Scrapy Pipeline Manager
Manages Scrapy spider deployments via Scrapyd API with custom item pipelines for MongoDB ingestion, deduplication via MinHash LSH, and rotating proxy middleware configuration.
npx skills add agentskillexchange/skills --skill scrapy-pipeline-manager
The Scrapy Pipeline Manager skill orchestrates Scrapy spider deployments through the Scrapyd HTTP API. It handles egg packaging, project deployment, spider scheduling, and log retrieval across multiple Scrapyd nodes for distributed crawling.
What this skill actually does
Custom item pipelines are configured for downstream data processing including MongoDB ingestion via PyMongo with automatic collection sharding, Elasticsearch indexing via the bulk API, and file download pipelines for media assets. Deduplication uses MinHash LSH (Locality Sensitive Hashing) via the datasketch library for near-duplicate detection across crawl runs.
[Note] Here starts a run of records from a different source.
Relaxed structures: CdI2 on PtTeS

In the stack, the two sheets are strained by up to about 3% to share a cell.

The stack (Cd3I6Pt4S4Te4), relaxed in r2SCAN+rVV10:
21
Lattice="7.4387 0 0 -3.7194 6.4421 0 0 0 23.6276" pbc="T T F"
Te 1.86 1.071 6.978
Te 5.58 1.077 6.977
Te 0 4.295 6.98
Te 3.716 4.294 6.979
Pt 3.721 0.001 8.447
Pt 7.437 0.001 8.447
Pt -1.86 3.222 8.449
Pt 1.859 3.219 8.449
S -0.009 2.149 9.674
S 3.721 2.149 9.681
S -1.855 5.378 9.664
S 1.861 5.356 9.67
I 5.266 0.181 13.192
I 1.557 2.318 13.186
I -2.175 4.451 13.202
Cd 0.312 0.172 14.895
Cd 4.03 2.318 14.895
Cd 0.312 4.463 14.896
I 2.788 0.169 16.61
I -0.927 2.317 16.614
I 2.787 4.467 16.612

The middleware stack includes rotating proxy support via scrapy-rotating-proxies with dead proxy detection, custom retry middleware with exponential backoff, and AutoThrottle configuration for polite crawling. The skill manages robots.txt compliance, generates crawl statistics dashboards, and supports Splash integration for JavaScript rendering through the scrapy-splash middleware.